Please note that the data spec used to initialize replay buffer and reverb server for creating the reverb_observer must match the data spec for rlds_data.

Arguments:

rlds_data: An RLDS dataset is a tf.data.Dataset of RLDS episodes, where each episode contains a tf.data.Dataset of RLDS steps (and, optionally, episode metadata). An RLDS step is a dictionary of tensors containing is_first, is_last, observation, action, reward, is_terminal, and discount (and, optionally, step metadata).
reverb_observer: A Reverb observer for writing trajectories data to Reverb.
policy_info_fn: An optional function to create some policy.info to be used while generating TF-Agents trajectories.

Returns:

An int representing the number of trajectories successfully pushed to RLDS.

Raises:

ValueError: If no RLDS steps exist in rlds_data.
ValueError: If data spec used to initialize replay buffer and reverb server for creating the reverb_observer does not match the data spec for trajectory dataset that can be created using rlds_data.
InvalidArgumentError: If the RLDS dataset provided has episodes that are:
- Incorrectly end i.e. does not end in the last step.
- Incorrectly terminate i.e. a terminal step is not the last step.
- Incorrectly begin i.e. a last step is not followed by the first step. Please note that the last step of the last episode is taken care of in the function and the user does not need to make sure that the last step of the last episode is followed by a first step.

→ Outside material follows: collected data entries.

Estimates for ideal, clean interfaces

crystal & functional & remark & interfacial work of separation [J m-2] \\
\hline
Mo5Ge3 (100) (I4/mcm)/FeAl6 (111) (Cmcm) & ML-r2SCAN+rVV10 & - & 2.5 \\
NbIr (101) (P4/mmm)/LiH (100) (Fm-3m) & ML-r2SCAN+rVV10 & this method failed a lab check: work of separation & 1.5 \\
TiSi (110) (Pnma)/Bi4Ge3O12 (110) (I-43d) & ML-r2SCAN+rVV10 & this method failed a lab check: work of separation & 1.9 \\
Ti2AlN (0001) (P6_3/mmc)/Ti3Ge (101) (I-4) & ML-r2SCAN+rVV10 & - & 4.1 \\
NbRh3 (100) (Pm-3m)/Ba2Nb5O9 (001) (P4/mmm) & ML-r2SCAN+rVV10 & - & 2 \\
La (100) (Fm-3m)/La2BiO2 (101) (I4/mmm) & ML-r2SCAN+rVV10 & - & 2.1 \\
Mo2B (211) (I4/mcm)/Ru (10-10) (P6_3/mmc) & ML-r2SCAN+rVV10 & - & 5.7 \\
Pd (111)/B2O3 (01−11) interface & ML-r2SCAN+rVV10 & this method failed a lab check: a work of adhesion's change between two substrates & 0.5 \\
PtGe2 (010) (Pnnm)/HgI2 (001) (P4_2/nmc) & ML-r2SCAN+rVV10 & this method failed a lab check: work of separation & 0.3 \\
La (001)/baddeleyite-type HfO2 (001) interface & ML-r2SCAN+rVV10 & this method failed a lab check: a work of adhesion's change between two substrates & 2.2 \\
AgAlSe2 (110) (I-42d)/YPtSb (110) (F-43m) & ML-r2SCAN+rVV10 & - & 1.1 \\
P63mc Ru7B3(0001) on Imm2 Cu2GeTe3(101) & ML-r2SCAN+rVV10 & - & 3.1 \\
These calculated values have been blurred a little, so none is exact.

The electron barrier from the first layer into the second obtained with approximate HSE06 with spin–orbit coupling for the In0.5Ga0.5As/In0.5625Al0.1875Ga0.25As heterojunction on InP(001) is about 0.0 eV.
For the LaInO3/CaZrO3 heterojunction on LaInO3(001) (remark: this method failed a lab check: barrier for electrons), we find the approximate dielectric-dependent hybrid with spin–orbit coupling electron barrier from the first layer into the second to be 0.4 eV.
For K0.5Ag0.5NbO3/KTa0.5Nb0.5O3 on KTa0.5Nb0.5O3(001) (remark: this method failed a lab check: barrier for electrons), the electron barrier from the first layer into the second at the approximate dielectric-dependent hybrid with spin–orbit coupling level of theory is about 0.15 eV.
Evaluating the electron barrier from the first layer into the second for the Hg0.25Zn0.5625Cd0.1875S0.5625Se0.25Te0.1875/Zn0.6875Mg0.3125Se heterojunction on GaAs(001) with approximate HSE06 with spin–orbit coupling gives 0.6 eV.
Question: For the MgS0.875Te0.125/Cd0.875Mg0.125S0.8125Te0.1875 heterojunction on InP(001), what is the electron barrier from the first layer into the second in approximate HSE06 with spin–orbit coupling? Answer: about -1.4 eV.
For PbTiO3/Ba0.5Pb0.5TiO3 on PbTiO3(001) (remark: this method failed a lab check: barrier for electrons), the approximate dielectric-dependent hybrid with spin–orbit coupling electron barrier from the first layer into the second is 0.3 eV.
In this work, the electron barrier from the first layer into the second for the Ge/Si0.46875Ge0.40625Sn0.125 heterojunction on Ge(110) at the approximate HSE06 with spin–orbit coupling level is about -0.2 eV.
Q: What is the approximate HSE06 with spin–orbit coupling electron barrier from the first layer into the second for Al0.625Ga0.375P/Al0.125Ga0.875P on GaP(110)? A: about 0.55 eV.
For β-AlGaO3/β-Ga2O3 on β-Ga2O3(010), approximate dielectric-dependent hybrid with spin–orbit coupling gives the electron barrier from the first layer into the second as -1.08 eV.
Note that the approximate HSE06 with spin–orbit coupling electron barrier from the first layer into the second for the Al0.375Ga0.625P0.0625Sb0.9375/CdSe heterojunction on InAs(110) (remark: this method failed a lab check: barrier for electrons) is -0.83 eV.
Q: What is the approximate HSE06 with spin–orbit coupling electron barrier from the first layer into the second for In0.4375Ga0.5625P/Ge on Ge(110) (remark: this method failed a lab check: barrier for electrons)? A: about -0.22 eV.

Surrogate-model predictions

Formula & Theory & Remark & Work of separation [J m⁻²] \\
\hline
cubic V(111)/rhombohedral MgPSe3(0001) stack & ML-predicted r2SCAN+rVV10 & this method failed a lab check: work of separation & 3.63 \\
cubic YMg(100)/cubic Y2C3(100) stack & ML-predicted r2SCAN+rVV10 & - & 2.48 \\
Rough figures, taken from calculations and perturbed at random.

For migration of the phosphorus interstitial in rutile stannic oxide (charge state +5) (remark: r2SCAN's barrier changed by +0.60 eV from the smaller supercell to the larger, so it may not be converged in the cell's size), the upper bound on the 3D migration barrier expected from approximate DFT-r2SCAN is 3.20 eV.
Applied to migration of the nickel interstitial in β-gallium(III) oxide (charge state +1, unpaired electrons: 1), approximate DFT-r2SCAN gives the upper bound on the 3D migration barrier as about 1.56 eV.
The approximate DFT-r2SCAN prediction for the upper bound on the 3D migration barrier of the gallium–vacancy pair moving on the silicon sublattice in 4H-silicon carbide (charge state -2, unpaired electrons: 3) (remark: The lowest form has the vacancy as far from the guest as the definition allows, so they may repel, and be kept together only by the definition; At the lowest form or the saddle a carrier is only weakly bound, and spreads over much of the supercell; If the spin changes on the way, to 1 unpaired electrons, the barrier in r2SCAN could be as low as 3.64 eV; If the spin changes on the way, to 1 unpaired electrons, the barrier in HSE06 could be as low as 3.52 eV) is about 4.7 eV.
The approximate DFT-r2SCAN prediction for the upper bound on the 3D migration barrier of the zinc–vacancy pair moving on the gallium sublattice in wurtzite gallium(III) nitride (charge state -4) (remark: The guest and the vacancy have formal charges of one sign, so they may repel, and be kept together only by the definition) is 2.14 eV.
System: migration of the nickel interstitial in θ-aluminum oxide (charge state 0); functional: approximate DFT-r2SCAN; Em in the (2 0 -1) plane (upper bound): 2.40 eV.

Surrogate-model predictions

Compound, Method, Remark, Ideal work of separation [J m⁻²]
Mo₃Ge(111) grown on InS(101), surrogate r2SCAN+rVV10, this method failed a lab check: work of separation, 2.46
ThN(100) grown on K₂Se₃(010), surrogate r2SCAN+rVV10, this method failed a lab check: work of separation, 2.6
Fm-3m ThN(100) on R-3m KPrO2(10-14), surrogate r2SCAN+rVV10, this method failed a lab check: work of separation, 1.43
Fm-3m LaMg3(100) on Fm-3m BaF2(111), surrogate r2SCAN+rVV10, this method failed a lab check: work of separation, 0.63
P63/mmc TiSe(10-10) on R3m NiS(10-11), surrogate r2SCAN+rVV10, -, 1.39
RbTmS₂(0001) grown on Ag₂BaSnSe₄(010), surrogate r2SCAN+rVV10, -, 0.34
LaH₂(111) grown on Ti₄O₅(100), surrogate r2SCAN+rVV10, -, 2.27
Pd₂Si(10-10) grown on SrIn₂P₂(0001), surrogate r2SCAN+rVV10, this method failed a lab check: work of separation, 2.34
La₂O₂Se(0001) grown on SrMoO₄(101), surrogate r2SCAN+rVV10, -, 0.78
Pbcn V2C(010) on Cmcm CaTi2O4(001), surrogate r2SCAN+rVV10, -, 3.48
Pm-3m ScAl3(100) on Fm-3m ErAs(100), surrogate r2SCAN+rVV10, -, 1.78
Cu₃Al(001) grown on Nb₃Ge(100), surrogate r2SCAN+rVV10, -, 3.19
LiGa(111) grown on CuPN₂(110), surrogate r2SCAN+rVV10, this method failed a lab check: work of separation, 1.95
Hf₃Ge(100) grown on CdP₂(100), surrogate r2SCAN+rVV10, this method failed a lab check: work of separation, 2.33
Bi₂Ru₂O₇(100) grown on Ag(110), surrogate r2SCAN+rVV10, -, 1.39
Cmcm ZrGe2(001) on Fddd Sc2S3(001), surrogate r2SCAN+rVV10, this method failed a lab check: work of separation, 0.85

Surrogate-model predictions

estimated r²SCAN+rVV10 predicts that P63/mmc Ti2GaC(0001) on Fm-3m mercuric fluoride (110) (remark: this method failed a lab check: work of separation) has a work of separation of 6.39 J/m2.
estimated r²SCAN+rVV10 predicts that Pnma NdRhO3(001) on Pm-3m potassium tantalate (110) has a work of separation of 2.64 J/m2.
estimated r²SCAN+rVV10 predicts that Pm-3m YPd3(100) on P63/mmc vanadium phosphide (10-10) has a work of separation of 3.07 J/m2.
estimated r²SCAN+rVV10 predicts that Fm-3m yttrium dihydride (110) on Fm-3m potassium chloride (100) (remark: this method failed a lab check: work of separation) has a work of separation of 0.42 J/m2.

Machine-learning estimates, not calculations

* polar orthorhombic HfO2, Sn on Hf's site next to interstitial Fe: ML-predicted HSE06 binding energy (positive if they attract) (Sn_Hf(-2) + Fe_i(-2) → Sn_Hf–Fe_i(-4)) 0.26 eV
* zinc-blende SiC, Te-on-Si substitution and a single Cl atom replacing C on neighbouring sites: ML-estimated HSE06 complex binding energy for total charge +2 0.4 eV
Estimated by a model fitted to DFT

crystal & functional & remark & W$_{sep}$ [J m⁻²] \\
\hline
hexagonal MnSb (10-11) on top of orthorhombic InS (010) & ML-estimated r2SCAN+rVV10 & this method failed a lab check: work of separation & 1.4 \\
hexagonal Ni$_3$N (0001) on top of hexagonal Sc$_5$Ge$_3$ (0001) & ML-estimated r2SCAN+rVV10 & - & 3.9 \\
tetragonal Pr$_2$O$_2$Te (101) on top of tetragonal BaS$_3$ (100) & ML-estimated r2SCAN+rVV10 & - & 0.9 \\
Pm-3m ScRh3(111) on I4/mmm In(101) & ML-estimated r2SCAN+rVV10 & - & 2.9 \\
hexagonal Ta$_2$AlC (0001) on top of tetragonal ZrS (001) & ML-estimated r2SCAN+rVV10 & - & 2.7 \\
monoclinic Sr$_2$Ru$_3$O$_{10}$ (10-1) on top of tetragonal PbTiO$_3$ (100) & ML-estimated r2SCAN+rVV10 & this method failed a lab check: work of separation & 1.8 \\
orthorhombic Pt$_2$Ge$_3$ (100) on top of orthorhombic W$_2$C (101) & ML-estimated r2SCAN+rVV10 & - & 4.1 \\
tetragonal SeO$_2$ (100) on top of rhombohedral Fe$_2$O$_3$ (0001) & ML-estimated r2SCAN+rVV10 & - & 0.6 \\
cubic GaSb (110) on top of tetragonal HfO$_2$ (001) & ML-estimated r2SCAN+rVV10 & - & 0.3 \\
cubic TiC (100) on top of orthorhombic LaAsTe (100) & ML-estimated r2SCAN+rVV10 & this method failed a lab check: work of separation & 0.7 \\
hexagonal La$_{10}$Si$_8$O$_3$ (10-10) on top of cubic Xe (110) & ML-estimated r2SCAN+rVV10 & this method failed a lab check: work of separation & 0.2 \\
Pm-3m PrHg(110) on Im-3m W(111) & ML-estimated r2SCAN+rVV10 & - & 3 \\
orthorhombic PrScO$_3$ (100) on top of orthorhombic CaZrO$_3$ (100) & ML-estimated r2SCAN+rVV10 & - & 3 \\
cubic Ag (111) on top of tetragonal BaAu$_2$O$_4$ (110) & ML-estimated r2SCAN+rVV10 & this method failed a lab check: work of separation & 1.5 \\
I4/mcm BaTe2(101) on P-3m1 Pd3P2S8(0001) & ML-estimated r2SCAN+rVV10 & - & 0.4 \\
Mg (0001) on top of C-terminated WC (0001) (tungsten carbide structure) & ML-estimated r2SCAN+rVV10 & this method has passed no lab check, and failed one on pairs that react & 4.4 \\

How RLDS steps map to TF Agents trajectories

The following sequence are RLDS steps at timesteps t, t+1 and t+2. Each step contains an observation (o), action (a), reward (r) and discount (d). The elements of the same step are grouped in parenthesis.

(o_t, a_t, r_t, d_t), (o_t+1, a_t+1, r_t+1, d_t+1), (o_t+2, a_t+2, r_t+2, d_t+2)

In RLDS,

o_t corresponds to the observation at time t
a_t corresponds to the action at time t
r_t corresponds to the reward received for having performed action at at observation o_t
d_t corresponds to the discount applied to reward r_t

Step 1 =  o_0, a_0, r_0, d_0, is_first = true, is_last = false, is_terminal = false

Step 2 =  o_1, a_1, r_1,d_1, is_first = False, is_last = false, is_terminal = false

…

Step n =  o_t, a_t, r_t, d_t, is_first = False, is_last = false, is_terminal = false

Step n+1 =   o_t+1, a_t+1, r_t+1, d_t+1, is_first = False, is_last = true, is_terminal = false

When is_terminal = True, the observation corresponds to a final state, so reward, discount and action are meaningless. Depending on the environment, the final observation may also be meaningless.

If an episode ends in a step where is_terminal = False, it means that this episode has been truncated. In this case, depending on the environment, the action, reward and discount might be empty as well.